Optimal Statistical Guarantees for Diffusion Models on Low-Dimensional, Multi-Modal Data
Jingda Wu ⋅ Changxiao Cai
Abstract
Score-based diffusion models have demonstrated remarkable empirical success in learning high-dimensional distributions, particularly those exhibiting low-dimensional and multi-modal structures. However, theoretical understanding of their statistical efficiency remains limited. Existing theories typically rely on strong regularity assumptions, such as uniformly bounded densities or globally smooth score functions, which fail to capture such intrinsic structures. In this work, we study the sample complexity of diffusion models in learning distributions supported on a union of low-dimensional subspaces.
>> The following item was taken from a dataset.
from Cl7 to Si5.", "unstable_mode_per_cm": "548i", "that_mode_mostly_changes": ["Cl7–H20", "Si5–H20"], "free_energy_at_25_C_kJ_per_mol": {"ωB97M-V": 154.0, "PBE0-D3(BJ)": 150.0, "r²SCAN-D4": 135.2, "LC-ωPBE-D3(BJ)": 166.8, "ωB97M-V in C-PCM": 154.8}, "energy_without_thermal_terms_by_ωB97M-V_kJ_per_mol": 97.3, "centre": "Ge2", "centre's_charge": 1.15, "centre's_neighbours": [{"atoms": "Ge2–Si5", "group": "SiH₃, which leaves", "length_ang": 2.912, "bond_order": 0.4, "charge": 0.14}, {"atoms": "Ge2–O1", "group": "OH", "length_ang": 1.833, "bond_order": 0.69, "charge": -0.8, "hydrogen_bonds_accepted": 1, "angle_from_the_leaving_atom": 95}, {"atoms": "Ge2–O3", "group": "OH", "length_ang": 1.827, "bond_order": 0.7, "charge": -0.83, "hydrogen_bonds_accepted": 1, "angle_from_the_leaving_atom": 76}, {"atoms": "Ge2–Si4", "group": "SiH₃", "length_ang": 2.404, "bond_order": 0.89, "charge": 0.46, "angle_from_the_leaving_atom": 99}, {"atoms": "Ge2–F6", "group": "F", "length_ang": 1.904, "bond_order": 0.44, "charge": -0.61, "hydrogen_bonds_accepted": 1, "angle_from_the_leaving_atom": 166}], "other_changing_bonds": [{"atoms": "Si5–H20", "length_ang": 1.987, "bond_order": 0.33}, {"atoms": "Cl7–H20", "length_ang": 1.485, "bond_order": 0.56}]}, "the products' complex"], "barrier_at_25_C_kJ_per_mol": {"ωB97M-V": 158.7, "PBE0-D3(BJ)": 150.0, "r²SCAN-D4": 135.2, "LC-ωPBE-D3(BJ)": 166.8, "ωB97M-V in C-PCM": 163.1}}, "other_minima": [{"point": "intermediate 2", "what": "an adduct", "molecules": "GeSi₂H₁₀O₂F⁺ + Cl⁻ + 3 H₂O", "free_energy_at_25_C_kJ_per_mol": {"ωB97M-V": -1.6, "PBE0-D3(BJ)": 10.8, "r²SCAN-D4": 10.0, "LC-ωPBE-D3(BJ)": 8.9, "ωB97M-V in C-PCM": -10.5}, "energy_without_thermal_terms_by_ωB97M-V_kJ_per_mol": -71.1, "centre": "Ge2", "centre's_charge": 0.86, "centre's_neighbours": [{"atoms": "Ge2–Si5", "group": "SiH₃, which leaves", "length_ang": 2.399, "bond_order": 0.94, "charge": 0.47}, {"atoms": "Ge2–O1", "group": "OH₂", "length_ang": 2.455, "bond_order": 0.19, "charge": -0.77, "hydrogen_bonds_accepted": 0, "angle_from_the_leaving_atom": 80}, {"atoms": "Ge2–O3", "group": "OH₂", "length_ang": 1.893, "bond_order": 0.62, "charge": -0.68, "hydrogen_bonds_accepted": 0, "angle_from_the_leaving_atom": 112}, {"atoms": "Ge2–Si4", "group": "SiH₃", "length_ang": 2.403, "bond_order": 0.95, "charge": 0.46, "angle_from_the_leaving_atom": 131}, {"atoms": "Ge2–F6", "group": "F", "length_ang": 1.852, "bond_order": 0.52, "charge": -0.64, "hydrogen_bonds_accepted": 0, "angle_from_the_leaving_atom": 101}]}], "net_reaction": {"about": "That bond's reaction with the neutral reagent, between separate molecules in the continuum with no explicit water, each at 1 mol/L but for water, which is pure. Against eight measured equilibria, ωB97M-V's net reactions are 28 kJ/mol (109%) too favourable for the four in which HF replaces a borate's OH, and 6 (47%) off on average for the rest. Against the NBS tables (Wagman et al., J. Phys. Chem. Ref. Data 11, Suppl. 2, 1982), ωB97M-V in SMD hydrates a lone HF 14 kJ/mol (43%) too weakly, and a water 4 kJ/mol (16%) too strongly, which by itself makes the side with HF too high.", "smiles": "F + [OH][Ge]([OH])([SiH3])[SiH3] >> [OH][Ge]([OH])([F])[SiH3] + [SiH4]", "free_energy_at_25_C_kJ_per_mol": {"ωB97M-V": -73.9, "PBE0-D3(BJ)": -56.6, "r²SCAN-D4": -72.8, "LC-ωPBE-D3(BJ)": -64.5, "CCSD(T)": -65.0, "ωB97M-V in C-PCM": -73.4}, "energy_without_thermal_terms_by_ωB97M-V_kJ_per_mol": -66.2}, "other_saddles_or_held_points": {"about": "These are the structures' own B3LYP-D4 energies, with no thermal terms, above the reactants' complex. None is on the paths above.", "list": [{"between": ["the reactants' complex", "intermediate 2"], "is_a_saddle": true, "energy_kJ_per_mol": 33.4, "changing_bonds_ang": ["O–H 1.60", "Ge–F 2.24", "F–H 1.27", "O–H 1.11"]}, {"between": ["the reactants' complex", "an adduct"], "is_a_saddle": true, "energy_kJ_per_mol": 52.0, "changing_bonds_ang": ["Ge–O 2.05", "Ge–Cl 2.60", "O–H 1.10", "F–H 1.15", "O–H 1.20", "O–H 1.37"]}, {"between": ["the products' complex", "intermediate 2"], "is_a_saddle": true, "energy_kJ_per_mol": 176.6, "changing_bonds_ang": ["Ge–Si 2.62", "Si–H 1.76"]}]}, "starts_in_the_search": 8739, "series": ["Ge–SiH₃, with OH or SiH₃ on the centre, in which what changes is the number of SiH₃ groups on the centre", "Ge(SiH₃)–SiH₃, with H or OH on the centre, in which what changes is the number of OH groups on the centre", "Ge(SiH₃)–SiH₃, with OH or F on the centre, in which what changes is the number of F groups on the centre", "M(OH)₂ with two M′H₃ groups, one of which leaves, in which what changes is the elements M and M′", "Ge(SiH₃)(OH)₂–SiH₃ with each etchant"], "structures_ang": {"the separate cluster": ["O -0.869 -1.745 0.795", "Ge -0.064 -0.153 0.389", "O 0.074 0.758 1.970", "Si 2.197 -0.765 -0.128", "Si -1.464 1.079 -1.136", "H -1.830 -1.659 0.901", "H -0.764 1.171 2.234", "H 2.761 -1.532 1.010", "H 2.994 0.466 -0.354", "H 2.204 -1.599 -1.355", "H -0.835 2.392 -1.423", "H -1.609 0.303 -2.392", "H -2.795 1.282 -0.510"], "the reactants' complex": ["O 0.022 0.042 1.464", "Ge 0.053 -1.429 0.381", "O 0.503 -0.673 -1.309", "Si -2.171 -2.318 0.100", "Si 2.022 -2.640 1.033", "F 2.467 0.721 -1.307", "Cl -2.471 1.671 0.645", "O -1.393 0.843 -2.164", "O 1.747 1.844 0.728", "O -0.041 3.594 0.087", "H -0.811 0.564 1.328", "H 1.107 2.599 0.469", "H -2.888 -2.122 1.381", "H -2.843 -1.610 -1.012", "H -2.035 -3.762 -0.206", "H 2.292 -3.680 0.013", "H 3.144 -1.676 1.121", "H 1.747 -3.255 2.352", "H 1.135 1.130 1.115", "H -0.249 -0.094 -1.698", "H -1.831 1.126 -1.322", "H -2.071 0.345 -2.647", "H -0.866 3.082 0.273", "H 2.113 1.415 -0.162", "H 1.397 -0.081 -1.337", "H -0.080 4.364 0.676"], "saddle 1": ["O -0.719 0.859 -1.971", "Ge 0.212 -0.043 -0.385", "O -0.965 0.704 0.797", "Si 2.348 1.028 -0.489", "Si -0.482 -2.271 -0.879", "F 1.271 -1.099 1.381", "Cl 1.282 -0.599 -3.578", "O -0.502 3.479 -1.829", "O -2.191 -0.775 2.676", "O -0.009 -2.028 3.124", "H -0.653 1.865 -1.960", "H -0.669 1.558 1.150", "H 2.581 1.692 0.820", "H 2.366 2.048 -1.563", "H 3.385 -0.001 -0.720", "H -1.228 -2.773 0.302", "H 0.720 -3.106 -1.098", "H -1.367 -2.294 -2.066", "H 0.642 -1.578 2.297", "H -0.178 0.527 -2.748", "H 0.425 3.732 -1.973", "H -1.000 3.963 -2.507", "H -1.823 -0.205 1.949", "H -2.865 -1.332 2.256", "H -0.929 -1.579 3.023", "H 0.349 -1.770 3.990"], "intermediate 1": ["O -0.801 -0.690 -1.154", "Ge 0.200 0.855 -1.065", "O 2.014 -0.810 -1.434", "Si 1.175 1.277 1.093", "Si 0.882 1.573 -3.252", "F -1.350 1.883 -0.827", "Cl 2.102 -2.632 1.023", "O -0.499 -2.239 2.621", "O -2.777 1.237 1.395", "O -2.141 -1.223 0.953", "H -0.285 -1.435 -1.501", "H 2.071 -1.420 -0.649", "H 2.633 1.025 1.058", "H 0.509 0.422 2.100", "H 0.918 2.706 1.402", "H 0.520 0.505 -4.216", "H 2.349 1.786 -3.249", "H 0.183 2.835 -3.595", "H -2.307 1.616 0.619", "H 2.900 -0.421 -1.513", "H 0.351 -2.385 2.125", "H -0.783 -3.121 2.909", "H -2.361 1.644 2.172", "H -2.409 -0.280 1.243", "H -1.596 -1.080 0.092", "H -1.498 -1.628 1.652"], "saddle 2": ["O -1.908 -0.071 -0.992", "Ge -0.912 -0.190 0.521", "O 0.673 -0.583 -0.807", "Si -0.008 1.817 1.476", "Si -0.715 -2.808 0.886", "F -2.439 -0.413 1.585", "Cl 1.023 -1.175 3.080", "O 1.055 1.351 -2.540", "O -1.497 2.273 -2.386", "O 2.957 -1.015 0.510", "H -2.849 -0.155 -0.766", "H 1.563 -0.722 -0.368", "H 1.466 1.774 1.381", "H -0.552 2.926 0.654", "H -0.480 1.924 2.873", "H -1.369 -3.334 2.100", "H 0.578 -3.451 0.578", "H -1.628 -2.871 -0.280", "H 3.535 -0.236 0.504", "H 0.009 -1.432 1.722", "H 1.231 1.049 -3.444", "H 0.813 0.131 -1.509", "H -1.569 3.010 -1.760", "H -1.737 1.471 -1.863", "H 2.597 -1.052 1.420", "H 0.162 1.782 -2.575"], "the products' complex": ["O 0.750 0.759 0.926", "Ge 0.525 0.946 -0.843", "O -0.097 -0.612 -1.499", "Si -0.719 2.802 -1.707", "Si 3.724 -1.720 0.127", "F 2.234 0.931 -1.367", "Cl -1.744 2.330 1.815", "O -2.547 -0.531 1.444", "O -2.785 -0.887 -1.059", "O -0.268 -1.616 1.843", "H 0.062 1.308 1.384", "H 0.341 -1.392 -1.116", "H -0.289 2.946 -3.117", "H -2.148 2.443 -1.615", "H -0.363 3.993 -0.910", "H 2.346 -2.074 -0.291", "H 3.682 -0.609 1.107", "H 4.356 -2.905 0.760", "H -0.040 -1.768 2.774", "H 4.520 -1.319 -1.058", "H -1.668 -1.027 1.664", "H -3.248 -0.157 -1.500", "H -2.704 -0.658 0.424", "H -1.837 -0.802 -1.330", "H -2.346 0.453 1.587", "H 0.264 -0.833 1.560"], "saddle 3": ["O -0.255 -1.204 0.914", "Ge 0.348 0.509 0.660", "O -0.099 1.069 -1.021", "Si 1.515 1.891 2.243", "Si 2.611 -0.283 -0.994", "F -1.327 1.122 1.328", "Cl 2.831 -1.368 2.247", "O -2.269 -1.769 -0.595", "O -1.242 -0.741 -2.690", "O -3.647 0.139 0.413", "H 0.453 -1.868 0.912", "H -0.772 1.769 -0.967", "H 2.960 1.887 1.936", "H 0.949 3.251 2.066", "H 1.232 1.387 3.606", "H 1.849 -0.914 -2.116", "H 3.910 -1.032 -0.943", "H 2.982 1.097 -1.437", "H -2.860 0.615 0.771", "H 2.485 -0.794 0.922", "H -1.467 -1.654 0.027", "H -1.912 -1.438 -1.506", "H -0.571 -1.303 -3.109", "H -0.733 -0.064 -2.172", "H -4.047 0.746 -0.230", "H -2.923 -1.048 -0.264"], "intermediate 2": ["O 0.700 -1.220 -0.093", "Ge -0.542 0.362 -1.501", "O -0.514 1.452 0.047", "Si 1.495 0.556 -2.759", "Si -2.151 -1.410 -1.345", "F -1.524 1.632 -2.425", "Cl 3.554 -0.215 0.524", "O -1.893 0.585 1.998", "O 1.762 2.240 0.846", "O -0.461 -1.696 2.407", "H 1.628 -0.934 0.107", "H 0.417 1.759 0.389", "H 2.276 1.701 -2.241", "H 2.262 -0.706 -2.685", "H 1.072 0.819 -4.157", "H -3.446 -0.936 -1.889", "H -1.628 -2.527 -2.168", "H -2.300 -1.833 0.065", "H -1.856 1.169 2.771", "H 0.168 -1.701 3.147", "H -1.070 1.121 0.854", "H -1.429 -0.247 2.263", "H 1.737 2.483 1.785", "H 2.393 1.471 0.788", "H 0.298 -1.393 0.788", "H -0.950 -2.531 2.482"]}, "run_times": ["search by a learned potential (OrbMol-v2) plus a model of solvation (26 atoms): 972 s on 32 vCPUs (Intel Xeon).", "convergence of saddles, with the descents to their ends, by B3LYP-D4 in C-PCM water, in PySCF, 9 runs (26 atoms): 109 to 1,171 s each on 8 vCPUs (AMD EPYC, Intel Xeon).", "relaxation of the lowest candidates by B3LYP-D4 in C-PCM water, in PySCF, 4 runs (26 atoms): 247 to 544 s each on 8 vCPUs (AMD EPYC).", "vibrations by B3LYP-D4 in C-PCM water, in PySCF, 8 runs (13 to 26 atoms): 110 to 942 s each on 16 vCPUs (AMD EPYC, Intel Xeon).", "search by a learned potential (OrbMol-v2) plus a model of solvation, 2 runs (13 atoms): 35 to 255 s each on 16 vCPUs (AMD EPYC, Intel Xeon).", "relaxation of the lowest candidates by B3LYP-D4 in C-PCM water, in PySCF, 5 runs (2 to 13 atoms): 12 to 258 s each on 4 vCPUs (AMD EPYC, Intel Xeon).", "vibrations by B3LYP-D4 in C-PCM water, in PySCF, 4 runs (2 to 13 atoms): 7 to 166 s each on 4 vCPUs (AMD EPYC).", "search by a learned potential (OrbMol-v2) plus a model of solvation, 3 runs (2 to 10 atoms): 11 to 65 s each on 4 vCPUs (AMD EPYC).", "def2-TZVPD single points in PySCF, in four functionals in SMD water, and in ωB97M-V also in C-PCM and a vacuum, 12 runs (2 to 26 atoms): 11 to 1,029 s each on 4 vCPUs (AMD EPYC)."]}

Assuming that data within each subspace follows a subgaussian distribution, we show that diffusion models require at most $\widetilde{O}(\varepsilon^{-k \vee 2})$ samples to achieve $\varepsilon$ error in 1-Wasserstein distance, where $k$ is the intrinsic dimension. This near-optimal rate depends only on the intrinsic dimension and significantly improves upon prior works that suffer from the curse of dimensionality. Notably, our analysis applies to a broad collection of distributions without requiring smoothness or log-concavity assumptions. These results provide rigorous evidence for the effectiveness of diffusion models in learning low-dimensional, multi-modal distributions.